On the hearing of the appeal before me there was no appearance by the tenant. I was satisfied that he had notice of the appeal and I embarked on the hearing but I will reserve liberty to the tenant to apply for an order to set aside the orders from this judgment should sufficient cause and utility be shown to any judge of the Court.
The appeal has two planks to it. First, there is a complaint as to the procedure adopted by the trial judge. Second, there is a challenge to his reasoning process in construing s 154 of the Leases (Commercial and Retail) Act.
Grounds of Appeal
The grounds were-
(a) His honour erred in finding at [75] of the Decision that Ginniderra Properties had only made a claim for contractual costs and not an alternative claim for costs pursuant to the Court’s discretionary power to make an order for costs under either section 154 or the Rules.

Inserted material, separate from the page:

28.613], [-11.175, 5.773, 28.613], [-10.433, 3.087, 28.613], [-15.627, 10.377, 28.613], [-14.885, 7.691, 28.613], [-14.143, 5.005, 28.613], [-13.401, 2.319, 28.613], [-17.853, 6.924, 28.613], [-17.111, 4.238, 28.613], [-16.369, 1.552, 28.613]]}, "structure_relaxed_by_DFT": {"cell_angstrom": [[0.0, 11.511, 0.0], [-11.13, -5.755, 0.0], [0.0, 0.0, 34.113]], "elements": ["Ca", "Ca", "Ca", "Ca", "Ca", "Ca", "Ca", "Ca", "O", "O", "O", "O", "O", "O", "O", "O", "O", "O", "O", "O", "O", "O", "O", "O", "Zr", "Zr", "Zr", "Zr", "Zr", "Zr", "Zr", "Zr", "O", "O", "O", "O", "O", "O", "O", "O", "Ca", "Ca", "Ca", "Ca", "Ca", "Ca", "Ca", "Ca", "O", "O", "O", "O", "O", "O", "O", "O", "O", "O", "O", "O", "O", "O", "O", "O", "Zr", "Zr", "Zr", "Zr", "Zr", "Zr", "Zr", "Zr", "O", "O", "O", "O", "O", "O", "O", "O", "Ca", "Ca", "Ca", "Ca", "Ca", "Ca", "Ca", "Ca", "O", "O", "O", "O", "O", "O", "O", "O", "O", "O", "O", "O", "O", "O", "O", "O", "Zr", "Zr", "Zr", "Zr", "Zr", "Zr", "Zr", "Zr", "O", "O", "O", "O", "O", "O", "O", "O", "Ca", "Ca", "Ca", "Ca", "Ca", "Ca", "Ca", "Ca", "O", "O", "O", "O", "O", "O", "O", "O", "O", "O", "O", "O", "O", "O", "O", "O", "Zr", "Zr", "Zr", "Zr", "Zr", "Zr", "Zr", "Zr", "O", "O", "O", "O", "O", "O", "O", "O", "Ag", "Ag", "Ag", "Ag", "Ag", "Ag", "Ag", "Ag", "Ag", "Ag", "Ag", "Ag", "Ag", "Ag", "Ag", "Ag", "Ag", "Ag", "Ag", "Ag", "Ag", "Ag", "Ag", "Ag", "Ag", "Ag", "Ag", "Ag", "Ag", "Ag", "Ag", "Ag", "Ag", "Ag", "Ag", "Ag", "Ag", "Ag", "Ag", "Ag", "Ag", "Ag", "Ag", "Ag", "Ag", "Ag", "Ag", "Ag", "Ag", "Ag", "Ag", "Ag", "Ag", "Ag", "Ag", "Ag", "Ag", "Ag", "Ag", "Ag"], "positions_angstrom": [[-2.803, -0.372, 19.702], [-2.646, 5.478, 19.682], [-8.296, 5.372, 19.691], [-8.208, -0.327, 19.66], [-5.536, 8.247, 19.685], [-5.656, 2.545, 19.651], [-0.007, 8.338, 19.658], [-0.106, 2.547, 19.726], [-2.153, 8.956, 19.803], [-2.252, 3.224, 19.857], [-7.858, 3.063, 19.857], [-7.661, -2.596, 19.85], [-0.506, 6.107, 19.858], [-0.694, 0.336, 19.79], [-6.003, 0.284, 19.848], [-6.149, 5.987, 19.842], [-3.86, 6.912, 18.355], [-3.812, 1.132, 18.272], [-9.38, 1.119, 18.281], [-9.428, -4.603, 18.395], [-4.464, -1.742, 18.32], [-4.509, 3.999, 18.286], [-10.038, 4.054, 18.313], [-10.018, -1.728, 18.403], [-2.745, 8.63, 17.886], [-2.777, 2.884, 17.897], [-8.355, 2.864, 17.864], [-8.333, -2.904, 17.941], [-5.528, -0.017, 17.874], [-5.549, 5.738, 17.891], [-11.156, 5.776, 17.913], [-11.091, -0.014, 17.912], [-1.712, 10.416, 17.39], [-1.724, 4.698, 17.485], [-7.294, 4.658, 17.47], [-7.28, -1.082, 17.472], [-1.022, 7.545, 17.445], [-1.028, 1.839, 17.434], [-6.602, 1.79, 17.464], [-6.607, 7.53, 17.453], [-2.701, 6.057, 15.85], [-2.71, 0.324, 15.843], [-8.284, 0.29, 15.861], [-8.28, 6.061, 15.857], [-0.072, 8.969, 15.847], [-0.041, 3.174, 15.826], [-5.611, 3.183, 15.853], [-5.622, -2.588, 15.857], [-3.37, 8.377, 15.862], [-3.361, 2.666, 15.863], [-8.953, 2.633, 15.859], [-8.914, -3.113, 15.89], [-4.954, -0.248, 15.856], [-4.965, 5.521, 15.867], [-10.535, 5.552, 15.864], [-10.532, -0.259, 15.872], [-1.084, 7.489, 14.329], [-1.092, 1.735, 14.316], [-6.655, 1.728, 14.338], [-6.652, 7.485, 14.329], [-1.686, 10.365, 14.323], [-1.686, 4.614, 14.324], [-7.249, 4.604, 14.339], [-7.249, -1.148, 14.334], [-5.562, -0.001, 13.87], [-5.56, 5.757, 13.872], [-11.124, -5.75, 13.875], [-11.124, 0.006, 13.876], [-2.782, 8.635, 13.874], [-2.78, 2.886, 13.87], [-8.343, 2.877, 13.872], [-8.342, -2.876, 13.881], [-4.474, -1.738, 13.415], [-4.477, 4.019, 13.416], [-10.035, 4.019, 13.423], [-10.04, -1.743, 13.431], [-3.869, 6.894, 13.416], [-3.871, 1.144, 13.424], [-9.43, 1.137, 13.417], [-9.43, -4.611, 13.422], [-2.859, -0.3, 11.866], [-2.859, 5.455, 11.866], [-8.423, 5.455, 11.866], [-8.423, -0.3, 11.866], [-5.488, 8.333, 11.866], [-5.488, 2.578, 11.866], [-11.053, 2.578, 11.866], [-11.053, -3.178, 11.866], [-2.177, 8.875, 11.866], [-2.177, 3.12, 11.866], [-7.742, 3.12, 11.866], [-7.742, -2.635, 11.866], [-0.605, 5.998, 11.866], [-0.605, 0.242, 11.866], [-6.17, 0.242, 11.866],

(b) His Honour erred in dismissing Ginninderra Properties’ claim for costs on the basis that no amount was specified for the claim for costs and no supporting evidence was presented (see [77] and [80] of the Decision)
(c) His Honour erred in:
(i) finding at [79] of the Decision that a provision in a lease which extends to obliging a tenant to pay the costs of proceedings is inconsistent with section 154 of the Act and therefore void to that extent; and
(ii) dismissing Ginninderra Properties claim for costs on this basis (see [80] of the Decision)
(d) His Honour erred in not giving Ginninderra Properties an opportunity to:
(i) be heard on the question of costs; and
(ii) tender evidence in support of an application for costs, including an offer of compromise made under Part 2.10 of the Rules,
once Ginninderra Properties claim had been decided in its favour.
In addition to these grounds the landlord sought to tender further evidence on appeal on two issues. The first was on costs actually incurred by the landlord. The second was a notice of compromise served upon the tenant.
The Course of the Trial
The trial judge heard the matter over two days, 2 June 2016 and 9 September 2016. On that last date the trial judge directed the parties to file written submissions and carved out the issue of quantum on the cross claim. He said-
All right, so I make that order, so effectively I’m making an order for a separate issues hearing, and then I make the directions in terms that I had indicated earlier, that written submissions are to be filed and served as follows…. and the proceedings then be adjourned to a date to be fixed. That will be for the purposes of a decision on the claim and counterclaim, but noting, having regard to the order I made for a separate issues hearing, that if I find against the plaintiff on the claim and in your favour on the counterclaim, there will then be a separate hearing to determine the quantum of your counterclaim.
As far as I can see there was no discussion between the parties and the bench on this last date as to how and when the question of costs under s154 would be dealt with.
The landlord’s subsequently filed written submissions and sought-
costs on an indemnity basis in accordance with clause 6.1.6 of the [Agreement for Lease] and clause 20.4 of the Lease.
The reference to clause 20.4 appears to be a typographical error and clause 21(e) was intended.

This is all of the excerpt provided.